Omani oil majors seek combined loans worth $4.35bn
While PDO is seeking a $2.5bn loan to fund its projects, the Oman Oil Company has contacted banks about amending the terms of an existing $1.85bn loan
Two major Omani state-owned oil companies are in negotiations regarding loan facilities worth a combined $4.35bn, Reuters quoted its sources as saying on Sunday, as the duo turn to bank markets for finance in the wake of lower oil prices.
Petroleum Development Oman (PDO), majority-owned by Oman but with stakes held by Royal Dutch Shell, Total and Partex Oil and Gas, is seeking a $2.5bn loan to fund its projects, two sources aware of the matter told Reuters.
Meanwhile, state energy investment firm Oman Oil Company has contacted banks about amending the terms of an existing $1.85bn loan originally signed in September 2014, primarily aimed at increasing the length of the facility, according to one of the two sources, plus two further sources.
The continuation of the lower oil prices environment is stretching state finances in Gulf countries, with Oman in particular feeling the squeeze as it lacks the huge fiscal reserves of some of its neighbours.
In the year to November 2015, Oman's budget deficit was OMR4.07bn ($10.57bn), compared with a OMR233.4mn ($606.51mn) surplus a year earlier, according to the latest official data.
This situation is forcing state-owned companies, which had traditionally relied on the Omani government for funding, to turn to international markets.

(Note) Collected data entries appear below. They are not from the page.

First-principles data

Compound	Symmetry	System	Functional	Remark	Result
cubic strontium titanate	-	-	PBE	doubtful	hole mass (harmonic mean over directions) 1.153 m_e
GaAlO3	R-3c, #167	-	PBEsol	-	density 5.207 g/cm³; mean distance to the nearest neighbour 1.843 Å; lattice constant a 4.952 Å; lattice constant c 13.04 Å; mean distance from the Ga site to its 3 nearest neighbours 1.827 Å
SrAl2HfO6	R32	at 12 GPa	PBEsol	-	volume 9.6 Å³ per atom
VTaO4	I-4m2, #119	AFM stacking of FM (001) layers	PBEsol	-	largest spin moment on one atom 1.768 μB; energy relative to the ferromagnetic start 4.73 meV per V atom
ordered Ge0.5Si0.5C	P-4m2, #115	(001) biaxial strain, ε∥ = -2.25%, ε⊥ = 0	GFN1-xTB (tight binding)	-	mean electron mass 0.38 electron masses
CoNi2Cu	Cmmm, #65	-	PBEsol	-	net moment 0.65 μB per atom
platinum monogermanide (PtGe)	R3m, #160	at the lattice parameters of SnGe	PBE	-	density of states within about 0.2 eV of the Fermi level 0.597 states/eV per atom
PdNi2	C2/c, #15	-0.8% biaxial strain parallel to (010)	PET-OMat-S (machine-learned potential)	-	volume 12.3 Å³ per atom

DFT results

## (-111) surface of monoclinic HfO2, bare at first, then loaded with 10.7 HCl per nm², 1.31 nm² cell
r2SCAN+rVV10 results
remark: a rebuilt layer, which a real surface needn't reach
initial mean Bader charge of surface Hf later bonded to 1 added Cl: 2.69 e
mean net atomic charge (Bader) after modification, surface Hf with 1 added Cl neighbors: 2.70 e
initial mean bond distance to back-bonded O neighbours, intact bonds, for surface Hf that takes up 1 added Cl: 2.160 Å
mean Hf–O back-bond length after modification, intact back bonds of surface Hf bonded to 1 added Cl: 2.132 Å

## one added water molecule (whole or as two hydroxyls) in amorphous In-Zn oxide (In:Zn = 1:1), charge 0, as two hydroxyls, with O bonded to Zn at 1.98 Å, Zn at 2.08 Å, In at 2.32 Å, and O bonded to Zn at 2.03 Å, Zn at 2.03 Å, In at 2.24 Å
DFT-r2SCAN results
remark: a learned potential made the glass
harmonic wavenumber of the highest localised defect vibration (host immobilised): 3577 cm⁻¹
average net Bader charge on that O: -1.27 e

Simulation summary

- K2HgSeTe (P21/m), Sb substituting for Se, 1 in 6: HSE calculated largest energy gap near the Fermi level 1.295 eV, calculated energy separation between the highest filled and lowest empty states 1.295 eV, total magnetic moment per cell 1 Bohr magnetons, largest local magnetic moment (spin contribution) 0.371 Bohr magnetons
- Na2PbMnCl6 (R3), Au substituting for Mn, 1 in 4: DD-RSH-CAM calculated largest energy gap near the Fermi level 2.777 eV, total magnetic moment per cell 16 Bohr magnetons, largest local magnetic moment (spin contribution) 4.678 Bohr magnetons
- Mg₃Cd₃Zn₂O₈ (C2/m), In substitutional on Zn, 1 out of 4: GGA-PBEsol calculated largest energy gap near the Fermi level 0.929 eV, calculated energy separation between the highest filled and lowest empty states 0.000 eV
- InGaP2 (P3m1), neutral Ga-on-P antisite (next to 1 Ga and 3 In), 36-atom cell: r²SCAN (remark: doubtful) calculated largest energy gap near the Fermi level 0.272 eV; vs observed: undoped Ga0.5In0.5P (alloy, F-43m): band gap 1.9 eV (298 K, direct, random alloy (disordered Ga/In))
- RbAu₂PSe₄ (I222), Sn substitutional on P, 1 out of 4: HSE calculated largest energy gap near the Fermi level 1.848 eV, calculated energy separation between the highest filled and lowest empty states 0.000 eV
- Sr₃Ga₃Ge₂TaO₁₄ (P321), neutral Ge vacancy, 46-atom supercell: HSE (remark: doubtful) calculated largest energy gap near the Fermi level 1.822 eV
- corundum-type In₂O₃, H substitutional on O, 1 out of 24: DFT-LDA calculated largest energy gap near the Fermi level 1.465 eV, calculated energy separation between the highest filled and lowest empty states 0.000 eV; vs observed: undoped In2O3 (corundum (α), R-3c): optical gap 3.7 eV
- MgScInS₄ (Imma), Cl substitutional on S (next to 1 In, 1 Mg and 2 Sc), 1 out of 16: GGA-PBEsol calculated largest energy gap near the Fermi level 0.652 eV, calculated energy separation between the highest filled and lowest empty states 0.000 eV
- SiBiSe₃ (R3̄): r²SCAN+rVV10 calculated largest energy gap near the Fermi level 1.035 eV, calculated energy separation between the highest filled and lowest empty states 1.035 eV
- Na₂PSe₃ (Cmce): WC calculated largest energy gap near the Fermi level 1.732 eV, calculated energy separation between the highest filled and lowest empty states 1.732 eV
- GeSi₁₁ (R3): GFN1-xTB (tight binding) calculated largest energy gap near the Fermi level 0.433 eV, calculated energy separation between the highest filled and lowest empty states 0.433 eV
- CsCrTe2 (R3m), neutral Te vacancy (site 1 of 2), 28-atom cell: HSEsol calculated largest energy gap near the Fermi level 0.505 eV, calculated energy separation between the highest filled and lowest empty states 0.000 eV, total magnetic moment per cell 23 Bohr magnetons, largest local magnetic moment (spin contribution) 3.711 Bohr magnetons
- gamma-GaSe, W substitutional on Se (site 1 of 2), 1 out of 14: HSEsol (remark: doubtful: the moment doesn't fit the electron count, so bands are partly filled on this k-mesh) calculated largest energy gap near the Fermi level 0.849 eV, calculated energy separation between the highest filled and lowest empty states 0.000 eV, total magnetic moment per cell 2.25 Bohr magnetons, largest local magnetic moment (spin contribution) 1.784 Bohr magnetons; vs observed: undoped GaSe (R3m): band gap 2.01 eV (295 K, photoluminescence peak)
- CaGe2O5 (P-1), Ru substituting for Ge (site 3 of 3), 1 in 8: CAM-B3LYP calculated largest energy gap near the Fermi level 6.296 eV, calculated energy separation between the highest filled and lowest empty states 6.296 eV
- InSbS (C2/m), Te substitutional on S, 1 out of 12: B1WC calculated largest energy gap near the Fermi level 1.736 eV, calculated energy separation between the highest filled and lowest empty states 1.736 eV
- Hf₂Pt₂S₃Se₅, 2D sheet: HISS calculated largest energy gap near the Fermi level 1.642 eV, calculated energy separation between the highest filled and lowest empty states 1.642 eV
Computed values

When FeMn2Ni2 (space group C2/m, #12) is calculated with r2SCAN meta-GGA (remark: doubtful: it includes the strain energy of another functional's geometry), the energy of mixing from Mn2Fe3 and Mn2Ni3 in the R-3m structure is -56.99 meV/atom.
DFT results

| compound | space group | observed | functional | remark | enthalpy of formation [eV/atom] |
|---|---|---|---|---|---|
| Sr2AsBr | R-3m | - | PET-OMAD-S (machine-learned potential) | - | -1.6 |
| AgLu2AsSe2 | I-4m2 | - | HSE06 | - | -1.2 |
| Cs2S2O5 | P1 | Cs2S2O5 (phase not stated): formation enthalpy = -1521 kJ/mol (298 K) | LDA | - | -1.9 |
| ordered Ag2Si0.5Ge0.5S3 | Cm | - | r2SCAN | - | -0.4 |
| KGaO2 | P63/mmc | - | SCAN+rVV10 | - | -2.0 |
| InScTi2Ag2 | I4mm | - | HSE06 | - | -0.1 |
| Ti2TaAl3 | P2/m | - | r2SCAN | - | -0.4 |
| ordered In0.5Ga0.5AsO4 | P-1 | - | SCAN | doubtful: it includes the strain energy of another functional's geometry | -1.6 |
| TiOs2Ge | Fm-3m | - | MS-PBEl | - | -0.4 |
| Pd2CuAs | Fm-3m | - | r2SCAN-L | - | -0.2 |
| ScGeSe3 | R-3 | - | PET-OMAD-S+D3(BJ) (machine-learned potential) | - | -0.9 |
| Si5C3Ge2 | I-4m2 | - | r2SCAN | - | 0.2 |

Minister of Oil and Gas Mohammad bin Hamad al-Rumhy told reporters in February that PDO will in future borrow abroad if it needs to finance projects rather than ask for more funds from its shareholders.
Meanwhile, Oman Oil is already speaking with banks about raising a $1bn loan for its exploration and production subsidiary, its chief executive told Reuters last month.
The $1.85bn loan which Oman Oil is seeking to revise was its first borrowing from international loan markets and was supported by 16 banks, according to a statement at the time.